### PROBLEM DETAILS
Copying exactly, give the lines in the material below from the one with "formula & symmetry" to the one with "Sn5GeSi3C3 & Cm", ends included, and nothing besides.

********************

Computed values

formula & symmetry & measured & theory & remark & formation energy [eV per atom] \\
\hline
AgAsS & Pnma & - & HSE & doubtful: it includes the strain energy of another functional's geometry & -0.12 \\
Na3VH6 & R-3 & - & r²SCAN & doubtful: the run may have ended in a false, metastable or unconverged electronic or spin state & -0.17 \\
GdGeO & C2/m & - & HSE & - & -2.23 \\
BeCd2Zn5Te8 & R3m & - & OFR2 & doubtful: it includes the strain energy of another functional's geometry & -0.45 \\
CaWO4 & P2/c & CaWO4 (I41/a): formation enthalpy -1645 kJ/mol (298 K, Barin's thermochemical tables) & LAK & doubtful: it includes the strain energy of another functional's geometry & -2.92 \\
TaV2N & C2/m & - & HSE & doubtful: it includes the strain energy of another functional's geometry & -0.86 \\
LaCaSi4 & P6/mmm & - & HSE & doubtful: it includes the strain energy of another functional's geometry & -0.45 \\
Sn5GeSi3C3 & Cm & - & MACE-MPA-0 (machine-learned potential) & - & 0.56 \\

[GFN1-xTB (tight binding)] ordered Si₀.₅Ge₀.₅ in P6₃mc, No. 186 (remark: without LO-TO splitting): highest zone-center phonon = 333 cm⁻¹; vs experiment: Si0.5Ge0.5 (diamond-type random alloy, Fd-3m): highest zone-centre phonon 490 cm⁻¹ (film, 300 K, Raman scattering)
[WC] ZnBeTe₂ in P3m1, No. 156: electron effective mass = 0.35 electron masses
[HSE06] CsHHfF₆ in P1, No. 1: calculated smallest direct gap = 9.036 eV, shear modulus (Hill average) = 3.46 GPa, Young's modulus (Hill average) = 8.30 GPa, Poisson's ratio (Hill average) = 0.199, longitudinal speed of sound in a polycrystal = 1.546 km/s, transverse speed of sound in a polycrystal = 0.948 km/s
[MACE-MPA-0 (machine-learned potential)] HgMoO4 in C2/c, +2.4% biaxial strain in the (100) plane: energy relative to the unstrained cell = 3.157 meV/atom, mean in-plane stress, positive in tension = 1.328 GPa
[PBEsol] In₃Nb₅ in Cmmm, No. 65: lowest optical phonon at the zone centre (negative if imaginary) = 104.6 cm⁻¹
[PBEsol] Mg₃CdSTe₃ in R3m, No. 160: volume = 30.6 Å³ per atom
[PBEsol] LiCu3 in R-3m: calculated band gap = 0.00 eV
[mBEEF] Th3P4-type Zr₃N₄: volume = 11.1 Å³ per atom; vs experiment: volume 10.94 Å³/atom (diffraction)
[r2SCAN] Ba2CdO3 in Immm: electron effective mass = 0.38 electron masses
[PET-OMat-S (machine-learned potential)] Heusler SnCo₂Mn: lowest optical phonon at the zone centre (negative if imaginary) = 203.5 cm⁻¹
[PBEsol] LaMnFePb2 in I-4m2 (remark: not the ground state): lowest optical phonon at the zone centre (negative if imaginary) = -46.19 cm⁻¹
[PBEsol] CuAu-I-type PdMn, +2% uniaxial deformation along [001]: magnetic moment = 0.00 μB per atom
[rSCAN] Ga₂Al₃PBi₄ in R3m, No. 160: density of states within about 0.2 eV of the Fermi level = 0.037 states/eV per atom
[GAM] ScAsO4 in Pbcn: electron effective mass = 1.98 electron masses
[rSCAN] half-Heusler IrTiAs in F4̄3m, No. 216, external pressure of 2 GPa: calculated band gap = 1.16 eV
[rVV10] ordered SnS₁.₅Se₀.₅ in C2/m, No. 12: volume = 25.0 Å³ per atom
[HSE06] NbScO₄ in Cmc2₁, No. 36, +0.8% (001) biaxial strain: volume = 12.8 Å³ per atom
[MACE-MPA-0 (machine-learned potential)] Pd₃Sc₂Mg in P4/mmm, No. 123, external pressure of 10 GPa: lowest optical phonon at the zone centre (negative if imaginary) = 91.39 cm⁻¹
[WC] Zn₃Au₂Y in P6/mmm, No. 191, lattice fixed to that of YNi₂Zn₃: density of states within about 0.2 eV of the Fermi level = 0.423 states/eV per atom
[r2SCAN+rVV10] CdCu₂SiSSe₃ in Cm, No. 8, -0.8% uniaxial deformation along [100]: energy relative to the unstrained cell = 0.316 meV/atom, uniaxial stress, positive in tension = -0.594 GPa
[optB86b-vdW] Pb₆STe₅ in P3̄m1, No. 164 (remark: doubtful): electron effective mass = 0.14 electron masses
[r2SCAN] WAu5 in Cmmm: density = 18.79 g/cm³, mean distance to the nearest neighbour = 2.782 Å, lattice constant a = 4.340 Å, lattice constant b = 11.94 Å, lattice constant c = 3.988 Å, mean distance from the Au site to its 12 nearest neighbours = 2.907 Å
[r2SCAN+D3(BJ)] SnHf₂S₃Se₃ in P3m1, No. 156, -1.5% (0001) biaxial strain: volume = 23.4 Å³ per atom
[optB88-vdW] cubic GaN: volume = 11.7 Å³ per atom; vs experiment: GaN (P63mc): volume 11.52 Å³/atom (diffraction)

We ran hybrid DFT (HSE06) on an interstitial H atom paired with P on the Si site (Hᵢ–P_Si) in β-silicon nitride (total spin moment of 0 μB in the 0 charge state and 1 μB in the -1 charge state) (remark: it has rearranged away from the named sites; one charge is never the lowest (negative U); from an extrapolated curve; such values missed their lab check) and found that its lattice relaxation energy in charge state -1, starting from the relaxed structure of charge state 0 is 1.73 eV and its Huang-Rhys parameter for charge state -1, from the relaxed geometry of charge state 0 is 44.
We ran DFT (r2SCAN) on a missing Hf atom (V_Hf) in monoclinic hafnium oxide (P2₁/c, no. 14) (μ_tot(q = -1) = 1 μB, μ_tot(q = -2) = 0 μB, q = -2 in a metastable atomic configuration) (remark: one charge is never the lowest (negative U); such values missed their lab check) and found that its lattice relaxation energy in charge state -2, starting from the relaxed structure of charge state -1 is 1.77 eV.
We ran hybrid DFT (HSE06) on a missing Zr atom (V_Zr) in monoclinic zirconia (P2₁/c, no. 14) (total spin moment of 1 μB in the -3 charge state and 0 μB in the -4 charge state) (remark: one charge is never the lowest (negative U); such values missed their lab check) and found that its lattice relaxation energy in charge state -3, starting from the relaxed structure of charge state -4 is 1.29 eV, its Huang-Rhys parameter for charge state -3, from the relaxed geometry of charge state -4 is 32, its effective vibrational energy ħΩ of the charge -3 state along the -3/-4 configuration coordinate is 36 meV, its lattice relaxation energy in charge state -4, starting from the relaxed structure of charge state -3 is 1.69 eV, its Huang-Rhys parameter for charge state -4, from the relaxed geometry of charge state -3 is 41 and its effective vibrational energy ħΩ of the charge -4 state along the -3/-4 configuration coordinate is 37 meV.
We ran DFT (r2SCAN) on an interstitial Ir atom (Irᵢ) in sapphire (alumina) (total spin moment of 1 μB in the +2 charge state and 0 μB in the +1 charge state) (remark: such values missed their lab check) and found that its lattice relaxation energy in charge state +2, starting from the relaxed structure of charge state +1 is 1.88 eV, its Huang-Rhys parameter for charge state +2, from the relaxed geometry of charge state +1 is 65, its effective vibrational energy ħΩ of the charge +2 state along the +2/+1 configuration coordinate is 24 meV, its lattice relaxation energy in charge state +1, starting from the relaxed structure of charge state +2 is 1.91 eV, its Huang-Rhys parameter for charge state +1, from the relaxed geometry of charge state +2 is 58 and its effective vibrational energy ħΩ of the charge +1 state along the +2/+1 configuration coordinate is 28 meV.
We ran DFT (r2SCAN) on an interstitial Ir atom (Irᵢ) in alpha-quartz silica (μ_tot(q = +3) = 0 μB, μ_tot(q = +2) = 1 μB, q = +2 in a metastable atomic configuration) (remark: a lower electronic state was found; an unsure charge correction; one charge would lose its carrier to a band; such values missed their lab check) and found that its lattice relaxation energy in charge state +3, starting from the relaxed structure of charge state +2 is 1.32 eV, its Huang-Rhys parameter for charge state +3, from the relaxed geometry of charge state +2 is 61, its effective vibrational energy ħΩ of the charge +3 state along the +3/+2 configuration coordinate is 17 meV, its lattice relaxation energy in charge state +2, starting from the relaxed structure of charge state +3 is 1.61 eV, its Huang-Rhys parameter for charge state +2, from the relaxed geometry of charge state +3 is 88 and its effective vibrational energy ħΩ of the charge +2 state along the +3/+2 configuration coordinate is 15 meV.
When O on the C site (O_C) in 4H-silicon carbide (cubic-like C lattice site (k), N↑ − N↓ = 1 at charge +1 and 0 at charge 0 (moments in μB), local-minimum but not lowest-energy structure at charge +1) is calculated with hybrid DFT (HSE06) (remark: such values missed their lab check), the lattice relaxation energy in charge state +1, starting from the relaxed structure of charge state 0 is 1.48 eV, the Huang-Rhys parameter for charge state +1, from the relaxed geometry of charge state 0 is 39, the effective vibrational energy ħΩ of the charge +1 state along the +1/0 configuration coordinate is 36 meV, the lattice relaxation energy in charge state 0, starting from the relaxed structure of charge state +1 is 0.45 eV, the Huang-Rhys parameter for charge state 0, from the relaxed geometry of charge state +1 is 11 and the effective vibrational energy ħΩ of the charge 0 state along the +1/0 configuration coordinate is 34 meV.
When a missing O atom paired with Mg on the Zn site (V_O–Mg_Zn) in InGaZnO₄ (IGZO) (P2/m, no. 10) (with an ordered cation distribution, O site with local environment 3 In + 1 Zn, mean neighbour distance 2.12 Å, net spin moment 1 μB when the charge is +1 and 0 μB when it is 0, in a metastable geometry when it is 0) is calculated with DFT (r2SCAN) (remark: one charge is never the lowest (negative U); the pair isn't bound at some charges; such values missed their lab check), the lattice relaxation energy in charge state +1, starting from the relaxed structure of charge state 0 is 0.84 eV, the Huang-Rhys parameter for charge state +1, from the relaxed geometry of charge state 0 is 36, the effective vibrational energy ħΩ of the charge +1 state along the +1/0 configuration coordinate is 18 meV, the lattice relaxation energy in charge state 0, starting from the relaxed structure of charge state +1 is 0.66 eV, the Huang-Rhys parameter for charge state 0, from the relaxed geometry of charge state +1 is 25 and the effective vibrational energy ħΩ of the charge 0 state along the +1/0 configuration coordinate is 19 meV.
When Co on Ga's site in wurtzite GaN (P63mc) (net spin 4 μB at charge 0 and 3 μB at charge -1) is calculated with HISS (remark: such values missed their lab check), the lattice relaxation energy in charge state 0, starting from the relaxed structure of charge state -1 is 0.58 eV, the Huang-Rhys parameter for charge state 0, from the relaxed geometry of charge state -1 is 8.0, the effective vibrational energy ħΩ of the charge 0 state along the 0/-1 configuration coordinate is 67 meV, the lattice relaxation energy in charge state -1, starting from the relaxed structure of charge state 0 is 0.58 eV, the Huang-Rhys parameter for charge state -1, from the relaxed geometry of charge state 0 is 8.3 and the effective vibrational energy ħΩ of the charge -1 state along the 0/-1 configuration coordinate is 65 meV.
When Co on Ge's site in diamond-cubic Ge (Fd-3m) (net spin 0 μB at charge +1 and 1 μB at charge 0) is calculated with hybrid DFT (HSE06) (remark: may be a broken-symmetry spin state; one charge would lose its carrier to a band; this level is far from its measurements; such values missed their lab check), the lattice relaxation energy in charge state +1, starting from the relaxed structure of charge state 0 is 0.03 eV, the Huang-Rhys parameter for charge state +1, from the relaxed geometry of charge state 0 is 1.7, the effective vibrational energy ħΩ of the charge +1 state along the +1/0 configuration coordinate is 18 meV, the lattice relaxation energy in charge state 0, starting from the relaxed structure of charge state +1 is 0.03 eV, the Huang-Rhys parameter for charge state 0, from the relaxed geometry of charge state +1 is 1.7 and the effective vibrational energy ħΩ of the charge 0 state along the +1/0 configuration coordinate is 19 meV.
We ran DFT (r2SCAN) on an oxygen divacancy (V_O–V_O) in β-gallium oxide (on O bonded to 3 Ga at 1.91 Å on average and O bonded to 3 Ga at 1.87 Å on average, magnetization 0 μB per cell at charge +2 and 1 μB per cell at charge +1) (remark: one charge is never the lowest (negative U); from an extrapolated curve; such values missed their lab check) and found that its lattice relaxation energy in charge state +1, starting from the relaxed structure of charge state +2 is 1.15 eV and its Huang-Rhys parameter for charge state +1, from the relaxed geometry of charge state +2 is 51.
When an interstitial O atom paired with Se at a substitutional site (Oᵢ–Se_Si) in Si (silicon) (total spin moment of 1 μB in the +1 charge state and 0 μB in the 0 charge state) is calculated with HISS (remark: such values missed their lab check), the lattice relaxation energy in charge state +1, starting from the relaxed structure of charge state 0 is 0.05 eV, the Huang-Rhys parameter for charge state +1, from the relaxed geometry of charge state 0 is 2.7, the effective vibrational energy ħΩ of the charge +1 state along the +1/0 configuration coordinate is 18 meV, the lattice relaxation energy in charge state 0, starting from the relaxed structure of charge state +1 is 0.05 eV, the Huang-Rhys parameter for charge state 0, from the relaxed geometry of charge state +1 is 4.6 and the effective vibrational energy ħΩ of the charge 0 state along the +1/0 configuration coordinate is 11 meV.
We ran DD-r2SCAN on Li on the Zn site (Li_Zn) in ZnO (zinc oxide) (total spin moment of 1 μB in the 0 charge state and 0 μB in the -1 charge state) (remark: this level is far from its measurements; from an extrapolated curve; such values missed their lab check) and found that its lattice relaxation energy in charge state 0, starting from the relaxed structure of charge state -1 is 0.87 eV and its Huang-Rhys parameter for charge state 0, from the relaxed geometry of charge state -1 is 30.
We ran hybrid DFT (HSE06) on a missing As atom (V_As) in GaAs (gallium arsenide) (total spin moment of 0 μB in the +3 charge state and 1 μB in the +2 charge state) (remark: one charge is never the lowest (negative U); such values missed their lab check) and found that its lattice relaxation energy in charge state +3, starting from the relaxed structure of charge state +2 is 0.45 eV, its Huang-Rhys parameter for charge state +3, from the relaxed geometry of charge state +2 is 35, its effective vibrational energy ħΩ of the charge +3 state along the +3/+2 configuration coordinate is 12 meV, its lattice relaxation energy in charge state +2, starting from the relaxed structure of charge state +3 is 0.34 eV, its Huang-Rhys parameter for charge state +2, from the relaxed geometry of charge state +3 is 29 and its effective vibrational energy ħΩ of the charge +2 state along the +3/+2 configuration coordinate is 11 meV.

********************

### ANSWER TO THE EXERCISE
formula & symmetry & measured & theory & remark & formation energy [eV per atom] \\
\hline
AgAsS & Pnma & - & HSE & doubtful: it includes the strain energy of another functional's geometry & -0.12 \\
Na3VH6 & R-3 & - & r²SCAN & doubtful: the run may have ended in a false, metastable or unconverged electronic or spin state & -0.17 \\
GdGeO & C2/m & - & HSE & - & -2.23 \\
BeCd2Zn5Te8 & R3m & - & OFR2 & doubtful: it includes the strain energy of another functional's geometry & -0.45 \\
CaWO4 & P2/c & CaWO4 (I41/a): formation enthalpy -1645 kJ/mol (298 K, Barin's thermochemical tables) & LAK & doubtful: it includes the strain energy of another functional's geometry & -2.92 \\
TaV2N & C2/m & - & HSE & doubtful: it includes the strain energy of another functional's geometry & -0.86 \\
LaCaSi4 & P6/mmm & - & HSE & doubtful: it includes the strain energy of another functional's geometry & -0.45 \\
Sn5GeSi3C3 & Cm & - & MACE-MPA-0 (machine-learned potential) & - & 0.56 \\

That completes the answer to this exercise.